First-time fathers in Tasmania are invited to take part in a new University of Tasmania study supported by the Tasmanian Early Years Foundation: “Expectation versus experience: How do Tasmanian men narrate their transition to first-time fatherhood?”

Dr Meredith Nash from the UTAS School of Social Sciences is leading the project which will investigate men’s experience of first-time fatherhood in order to find ways to provide them with better support during the antenatal period.

The study will put Tasmanian fathers in the foreground, moving the attention away from mothers, who have traditionally been the focus of parenting research.

Dr Nash said that men are given very few opportunities to discuss how they experience the transition to fatherhood.
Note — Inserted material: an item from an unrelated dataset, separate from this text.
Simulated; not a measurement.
{"formula": "Na2ThNpN4", "space_group": "P2/m", "property": "Bader charges", "method": {"name": "r²SCAN, with Bader's analysis of the density", "program": "our DFT code", "known_error": "In our tests on over 100 crystals, our DFT code's and VASP's mean charges of an element differed by 0.01 e in the median, and by about 0.3 e at most, in perchlorates, where our DFT code's match a calculation with all the electrons."}, "notes": ["A Bader charge is not an oxidation state: in a salt it's usually smaller, and in an alloy it also counts how the atoms share the space.", "Our own script averages the atoms' charges, and gives any maximum of the density on a bond between two like atoms of a non-metal or metalloid to those atoms.", "The values leave out spin–orbit coupling.", "The remaining notes are on the crystal's structure and ground state.", "A partly filled 5f shell has several states in r²SCAN, and a calculation can end in one that is up to 0.1 eV per atom above the lowest, with another gap and another ranking of the magnetic orders.", "The ground state's moments on neptunium are the spins alone, without the orbital moments that spin–orbit coupling brings. The real moments on neptunium, and their order, may be quite different, or they may vanish.", "r²SCAN puts the filled 5f levels of neptunium too high and the empty ones too low, so the real gap may be much wider than r²SCAN's.", "With spin–orbit coupling a gap in r²SCAN is usually too narrow, so it needn't be nearer the real one than the gap without.", "r²SCAN can choose the wrong magnetic order, or give one to a crystal that really has none."], "structure": {"cell": {"a": 5.996, "b": 3.593, "c": 6.169, "beta": 110.19}, "sites": [["Na", "1a", 0, 0, 0], ["Na", "1f", 0, 0.5, 0.5], ["Th", "1e", 0.5, 0.5, 0], ["Np", "1g", 0.5, 0, 0.5], ["N", "2m", 0.3185, 0, 0.7335], ["N", "2n", 0.3108, 0.5, 0.288]], "relaxed_in": "r²SCAN", "starting_structure": "a calculated one from the Alexandria database"}, "values": {"mean_charges_e": {"Na": 0.84, "Th": 2.36, "Np": 2.29, "N": -1.58}, "mean_basin_volumes_Å3": {"Na": 9.3, "Th": 19.7, "Np": 15.9, "N": 17.7}}, "ground_state": {"method": "r²SCAN", "program": "our DFT code", "energy_above_hull_meV_per_atom": 0, "magnetic_order": "antiferromagnetic"}, "run_times": {"this_property": ["Our DFT code, r²SCAN single point with Bader charges (16 atoms, 160 k-points, spin-polarised): 22 s on 16 vCPUs (Intel Xeon)."]}}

This project is designed to help identify what their educational and care needs are during this critical time.

“Very little is known about how men perceive fathering or how they prepare for this role, especially in an Australian context,” Dr Nash said.

Dr Nash is looking to interview at least 30 Tasmanian men from different social backgrounds who are about to become fathers for the first time.

Interviews will be conducted once during their partner’s pregnancy and once following birth.

“By encouraging Tasmanian men to discuss their feelings and thoughts about fatherhood, it will be possible to develop a richer account of the kinds of support, advice, and information that they might need,” Dr Nash said.

Dr Nash said the study will also increase community awareness about the role of fathers during pregnancy and the early postnatal period and hopefully, lead to new state-wide policies and interventions.

“Any improvement in the ways in which Tasmanian men are supported through the transition to fatherhood will positively affect maternal and infant health outcomes,” she said.